The DAS program resembles several previous mass surveillance initiatives, such as a Drug Enforcement Agency program launched in 1992 that compelled phone companies to hand over records of nearly all calls to and from over 100 other countries. Additionally, it draws parallels with the National Security Agency’s bulk metadata collection program, which was deemed illegal by the US Second Circuit Court of Appeals in 2014, and the Call Details Records program, which faced issues with “technical irregularities” resulting in the unauthorized collection of millions of calls by the NSA.

Unlike its predecessors, the DAS program is not subject to congressional oversight. According to a senior aide of Wyden, the program exploits various “loopholes” in federal privacy law. For example, its operation from the White House exempts it from rules mandating assessments of its privacy implications. Furthermore, the White House is not bound by the Freedom of Information Act, diminishing public transparency regarding the program.
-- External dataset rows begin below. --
Computed values

A freestanding sheet of WS₂ was studied in PBE, where its average in-plane Young's modulus Y_2D equals 139.0 N/m.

First-principles data

r2SCAN meta-GGA gives La2CoGa (P2_1/m, monoclinic) a quadrupole coupling size (Ga) of 17.9 MHz and a highest NQR line (Ga) of 9.50 MHz.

Q: What does r²SCAN+U give for SrV4O8 (C2/m) (remark: the magnetic order is undecided)?
A: The largest site-resolved magnetic moment is 1.43 Bohr magnetons, the magnetic polarization J is 0.39 T and the lowest energy among non-FM spin configurations, referenced to FM is 0.0 meV per magnetic atom.

Task: estimate the hybrid DFT (HSE06) result for Na$_{2}$CoGaO$_{4}$ (P2$_{1}$, #4).
Answer: largest site-resolved magnetic moment 2.88 Bohr magnetons, magnetic polarization J 0.00 T and lowest energy among non-FM spin configurations, referenced to FM -83 meV per magnetic atom

Q: What does DFT (r2SCAN) give for TiV$_{7}$ (R$\bar{3}$m, #166)?
A: The largest site-resolved magnetic moment is 1.06 Bohr magnetons, the magnetic polarization J is 0.00 T and the absolute value of the spin polarization at E$_{F}$ is 0.00 %.

Q: What does DFT (r2SCAN) give for Mg3Fe20B6 (Fm-3m)?
A: The largest site-resolved magnetic moment is 2.59 Bohr magnetons, the magnetic polarization J is 1.78 T, the absolute value of the spin polarization at E$_{F}$ is 10 % and the lowest energy among non-FM spin configurations, referenced to FM is 142 meV per magnetic atom.

Q: What does DFT (r2SCAN) give for Ti$_{6}$Fe$_{7}$Al$_{16}$ (Fm$\bar{3}$m, #225)?
A: The largest site-resolved magnetic moment is 2.12 Bohr magnetons, the magnetic polarization J is 0.09 T, the absolute value of the spin polarization at E$_{F}$ is 4 % and the lowest energy among non-FM spin configurations, referenced to FM is -84 meV per magnetic atom.

Task: estimate the r²SCAN+U result for Fe$_{2}$GaO$_{2}$(BO$_{3}$) (Pbam, #55) (remark: the magnetic order is undecided).
Answer: largest site-resolved magnetic moment 3.41 Bohr magnetons, magnetic polarization J 0.53 T and lowest energy among non-FM spin configurations, referenced to FM -13 meV per magnetic atom

Task: estimate the DFT (r2SCAN) result for Ti5Ga3 (P63/mcm).
Answer: largest site-resolved magnetic moment 0.47 Bohr magnetons, magnetic polarization J 0.16 T, absolute value of the spin polarization at E$_{F}$ 44 % and lowest energy among non-FM spin configurations, referenced to FM 7 meV per magnetic atom

Q: What does DFT (r2SCAN) give for SrV$_{3}$O$_{8}$ (Cm, #8) (remark: the magnetic order is undecided)?
A: The largest site-resolved magnetic moment is 0.56 Bohr magnetons, the magnetic polarization J is 0.08 T and the lowest energy among non-FM spin configurations, referenced to FM is 0.0 meV per magnetic atom.

Task: estimate the DFT (r2SCAN) result for ScMn$_{6}$AlGe$_{5}$ (P$\bar{6}$m2, #187).
Answer: largest site-resolved magnetic moment 2.46 Bohr magnetons, magnetic polarization J 0.82 T, absolute value of the spin polarization at E$_{F}$ 51 % and lowest energy among non-FM spin configurations, referenced to FM 6 meV per magnetic atom

Q: What does DFT (r2SCAN) give for MgMn2O4 (I41/amd)?
A: The largest site-resolved magnetic moment is 3.24 Bohr magnetons, the magnetic polarization J is 0.00 T and the lowest energy among non-FM spin configurations, referenced to FM is -70 meV per magnetic atom.
In experiments on MgMn2O4 (phase not stated), the saturation moment per atom is 0.029 μB (4.2 K, approximate).

Task: estimate the r²SCAN+U result for Zn2V4O9 (C2/c) (remark: the magnetic order is undecided).
Answer: largest site-resolved magnetic moment 1.47 Bohr magnetons, magnetic polarization J 0.00 T and lowest energy among non-FM spin configurations, referenced to FM -4.7 meV per magnetic atom

Task: estimate the DFT (r2SCAN) result for Co$_{5}$Pt$_{7}$ (Cm, #8).
Answer: largest site-resolved magnetic moment 2.23 Bohr magnetons, magnetic polarization J 0.89 T, absolute value of the spin polarization at E$_{F}$ 42 % and lowest energy among non-FM spin configurations, referenced to FM 20 meV per magnetic atom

First-principles data

Task: estimate the r²SCAN result for fcc Cu bicrystal with an asymmetric 52.2° Σ75 boundary (3 -4 0)∥(2 -11 10) and interstitial N at the boundary (site no. 12 of 90 in order of increasing energy from a machine-learning potential, 1.04 solutes per nm²) (remark: not checked against measurements).
Answer: solute energy relative to that at its most favourable site in bulk Cu (negative values indicate a segregation tendency) -0.65 eV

Calculated properties

DFT-LDA gives the MoPt2-type VNi2(100) surface (6.2-Å-thick slab) (remark: doubtful: it includes the strain energy of another functional's geometry) an E_surf of 3.2 J/m^2.

AM05 predicts that the GaAl2As2P(010) surface (Cm, No. 8) (4.0-Å-thick slab) (remark: doubtful: it includes the strain energy of another functional's geometry) has an E_surf of 0.6 J/m^2.

EAM (force field) predicts that the CoPt2Cu(110) surface (Pmmm, No. 47) (4.3-Å-thick slab) (remark: doubtful) has an E_surf of 2.3 J/m^2.

GGA-PBEsol predicts that the SnSeS(110) surface (Imma, No. 74) (5.3-Å-thick slab) has an E_surf of 0.3 J/m^2.

GGA-PBE gives the L10 PtZn(110) surface (10.2-Å-thick slab) an E_surf of 1.5 J/m^2.

DFT-LDA predicts that the cubic Mg2Ge(111) surface (3.7-Å-thick slab) (remark: doubtful: it includes the strain energy of another functional's geometry) has an E_surf of 0.7 J/m^2.

vdW-DF-C09 gives the PtCoGeSi(110) surface (P4mm, No. 99) (9.3-Å-thick slab) (remark: doubtful: it includes the strain energy of another functional's geometry) an E_surf of 1.3 J/m^2.

PET-OMAD-S (machine-learned potential) gives the ordered Ta0.5Nb0.5(010) surface (Cmmm, No. 65) (11.6-Å-thick slab) an E_surf of 2.3 J/m^2.

PET-MAD-S 1.6 (machine-learned potential) gives the ordered Hf0.5Ti0.5N(110) surface (P4/mmm, No. 123) (4.4-Å-thick slab) an E_surf of 1.5 J/m^2.

r²SCAN+D3(BJ)-ATM gives the (11-20) surface of Cd4S3Te (R-3m) (9.7 Å film) (remark: doubtful: it includes the strain energy of another functional's geometry) an E_surf of 0.7 J/m^2.

GGA-PBE predicts that the (100) surface of NaLaCd4P4 (P2/m) (7.0 Å film) (remark: doubtful: it includes the strain energy of another functional's geometry) has an E_surf of 0.4 J/m^2.

DFT-LDA gives the Ta2O5(001) surface (C2/m, No. 12) (3.4-Å-thick slab) an E_surf of 1.1 J/m^2.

Due to AT&T’s collection of call records along a telecommunications “backbone,” protections outlined in the Electronic Communications Privacy Act may not be applicable to the program.

Recently, Wyden and other legislators presented a comprehensive privacy bill, the Government Surveillance Reform Act, which includes provisions that, if enacted, would close most, if not all, of these loopholes, effectively rendering the current form of the DAS program explicitly illegal.

To read Wyden’s full letter to the US Department of Justice, click below:

The Honorable Merrick B. Garland
Attorney General
U.S. Department of Justice
950 Pennsylvania Avenue, NW
Washington, DC 20530-0001

Dear Attorney General Garland:

I am writing to request that you authorize the release of additional information about the Hemisphere Project. This long-standing mass surveillance program involves the White House paying AT&T to provide all federal, state, local, and Tribal law enforcement agencies with the ability to conduct often-warrantless searches of vast amounts of domestic phone records.

In 2013, the New York Times uncovered a surveillance program in which the White House Office of National Drug Control Policy (ONDCP) pays AT&T to analyze its customers’ records for the benefit of federal, state, local, and Tribal law enforcement agencies. According to an ONDCP slide deck, AT&T has retained and queried call records as part of the Hemisphere Project dating back to 1987, with 4 billion new records being added daily. This slide deck was apparently disclosed by a local law enforcement agency in response to a public information request and was published by the New York Times in 2013.